Currently there seems to be no appetite in the Australian parliament for considering the wisdom of the path the country is on, or what it might take to change course. That’s not to say, though, that politicians will have no hesitations here. Only America can do the heavy lifting required to preserve the status quo, and not everyone is convinced that it will. Ongoing lobbying will be required to keep America’s priorities aligned with Australia’s, outside parliament, elite voices warn of the folly of a pro-US alignment, or of the economic damage it will cause, These qualms and misgivings have yet to translate into significant public disquiet, but its conceivable that they could, While polls show strong support for ANZUS, only one third of Australians endorse the idea of military action in Asia ‘in accordance with our security alliance with the United States’. A majority of adults below thirty see relations with China as more important than relations with the United States.

In any situation like this, there’s a gap to be bridged between the ordinary, commonsense perceptions of security that inform the outlook of most Australians and the anxieties of defence strategists, which are liable to be triggered by geopolitical tectonic shifts far from the Australian continent. It’s not as easy to do this as it once was. The old domino theory of communist expansion is gone, and none but the most imaginative security hawks can conceive of China ever invading Australia. The proposition that Beijing might choke off Australia’s trade routes to its north is hardly persuasive either, since almost all of that trade is going to China. Why would China shut off trade with itself?
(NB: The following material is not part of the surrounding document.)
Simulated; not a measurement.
{"formula": "K2TlNpCl6", "space_group": "P2_1/c", "property": "refractive index and optical absorption", "method": {"name": "r²SCAN+rVV10 by independent particles, moved to HSE06's gap, without excitons, local fields, phonons or spin–orbit coupling", "program": "dft", "known_error": "We have no test on magnets, and in our tests on 54 other crystals with direct gaps over 1.2 eV, it missed the refractive index measured below the gap by 3% on average."}, "notes": ["In a magnet one shift for all transitions is crude, and those within an ion's own shell, which colour many such crystals, are missing. With Tl and Np, spin–orbit coupling could lower the edge by anything from almost nothing to about 1.2 eV, and no value from this spectrum is corrected for that. If p, d or f levels of Tl and Np form a band edge, spin–orbit coupling mixes them, which can brighten a weak or forbidden transition, though not one that parity forbids, and can shrink the spread between polarisations. r²SCAN+rVV10 misplaces the f levels of Np, so the transitions from or to them are unreliable.", "Spin–orbit coupling, which is left out, splits a partly filled f shell, and may change the gap and this spectrum markedly.", "The onsets share the error of HSE06's gap. We have no test on such magnets, and in our tests on four magnetic dioxides of actinides HSE06 missed the measured gap by 0.3 eV on average.", "Coordinates of k are in the reciprocal axes of the conventional cell.", "The remaining notes are on the crystal's structure and ground state.", "A partly filled 5f shell has several states in r²SCAN, and a calculation can end in one that is up to 0.1 eV per atom above the lowest, with another gap and another ranking of the magnetic orders.", "The ground state's moments on neptunium are the spins alone, without the orbital moments that spin–orbit coupling brings. The real moments on neptunium, and their order, may be quite different, or they may vanish.", "r²SCAN puts the filled 5f levels of neptunium too high and the empty ones too low, so the real gap may be much wider than r²SCAN's, as it was by 1.5 to 2 eV in our tests of three dioxides.", "With spin–orbit coupling a gap in r²SCAN+rVV10 is usually too narrow, so it needn't be nearer the real one than the gap without.", "r²SCAN+rVV10 can choose the wrong magnetic order, or give one to a crystal that really has none."], "caution": "Some of these results are doubtful; see the notes after them.", "values": {"refractive_index_at_long_wavelengths": 1.7, "electronic_permittivity": 2.9, "refractive_index_at_589_nm": 1.73, "refractive_index_at_589_nm_by_polarisation": {"along c": 1.72, "perpendicular to the bc plane": 1.73, "along b": 1.75}, "birefringence_at_long_wavelengths": 0.029, "birefringence_at_589_nm": 0.033, "abbe_number": 35, "onset_of_direct_absorption_at_1_per_μm_eV": 4.47, "onset_above_band_gap_eV": 0.8, "onset_of_direct_absorption_at_10_per_μm_eV": 4.85, "direct_absorption_at_589_nm_per_μm": 0, "efficiency_of_an_ideal_solar_cell_0.5_μm_thick_by_direct_absorption_percent": 0.1}, "structure": {"cell": {"a": 7.325, "b": 8.153, "c": 12.361, "beta": 121.83}, "sites": [["K", "4e", 0.2028, 0.0893, 0.7417], ["Tl", "2a", 0, 0, 0], ["Np", "2d", 0.5, 0, 0.5], ["Cl", "4e", 0.1359, 0.1695, 0.4394], ["Cl", "4e", 0.2625, 0.7158, 0.4159], ["Cl", "4e", 0.4202, 0.0761, 0.2631]], "relaxed_in": "r²SCAN+rVV10", "starting_structure": "a calculated one from the Alexandria database"}, "ground_state": {"method": "r²SCAN+rVV10", "program": "dft", "energy_above_hull_meV_per_atom": 60, "magnetic_order": "ferromagnetic", "kind_of_order_is_decided_in_this_method": false}, "notes_on_the_results": {"notes": ["Every transition is moved up by 1.84 eV, which makes the least direct gap 3.73 eV, as in HSE06. The band gap in HSE06 is 3.67 eV, and without phonons nothing is absorbed between the two.", "The transition across r²SCAN+rVV10's least direct gap, at the zone-boundary point k = (0, 0.5, 0.5), is forbidden or nearly so: its Kane energy 2|p|²/m is under 0.01 eV. The first transition at that point whose mean Kane energy is 1 eV or more lies 3.04 eV higher.", "Direct absorption that is under 1 per μm, but can still matter in a thick piece, begins at the least direct gap of 3.73 eV.", "Some polarisation reaches 1 per μm at 3.90 eV, but from 3.94 to 4.39 eV none does, and only at 4.64 eV do they all. The first polarisation lies along b and the last at 18° from c, 90° apart. In between, the strongest absorption falls back to 0.00 per μm, at 4.28 eV.", "Up to 11 eV, the mean ε₂, smoothed by 0.1 eV, has peaks of 1.1 at 5.1 eV, 2.3 at 7.4 eV and 4.7 at 8.4 eV.", "A weaker band lies below the main absorption, and the onset at 1 per μm may be either's.", "The remaining notes are on the crystal's structure and ground state.", "The magnetic order is undecided, since the lowest states are too close to rank with confidence. The spins lie 7.3 Å or more apart and hardly couple, so they would be paramagnetic at all but the lowest temperatures."]}, "run_times": {"this_property": ["HSE06 single point with band energies (20 atoms, 12 k-points, bands at 7 k-points, spin-polarised): 15 min on 16 vCPUs (Intel Xeon).", "HSE06 single point with band energies (20 atoms, 12 k-points, bands at 7 k-points, spin-polarised): 10 min on 32 vCPUs (Intel Xeon).", "PBEsol+U single point, 3 runs (20 atoms, 4 k-points, spin-polarised): 27 s to 3.2 min each on 4 vCPUs (Intel Xeon), summing to 4.7 min.", "PBEsol+U search for the lowest filling of the orbitals (20 atoms, 4 k-points, spin-polarised, light settings): 7.1 min on 4 vCPUs (Intel Xeon).", "r²SCAN+rVV10 single point with independent-particle optics, 2 runs (20 atoms, 72 k-points, spin-polarised): 5.2 min (1 k-point for the optics, 63 empty bands) and 42 min (133 empty bands, k·p interpolation between the k-points) on 16 vCPUs (Intel Xeon).", "Together these used 23 vCPU-hours."]}}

Still, a convincing rationale for confrontation with China has had to be found. In 2017, a curious phrase made its way into the introduction that Malcolm Turnbull penned to his foreign policy white paper. Australia’s foreign policy, Turnbull wrote, was about ‘resolutely resisting threats to our way of life’** The choice of words in official texts like these is an exercise in precision: this wasn’t a throwaway line. A single-minded focus on China in Australia’s military thinking was now to be accompanied by claims that our very way of life was endangered by its rise. The enemy, we were being told, was already at the door.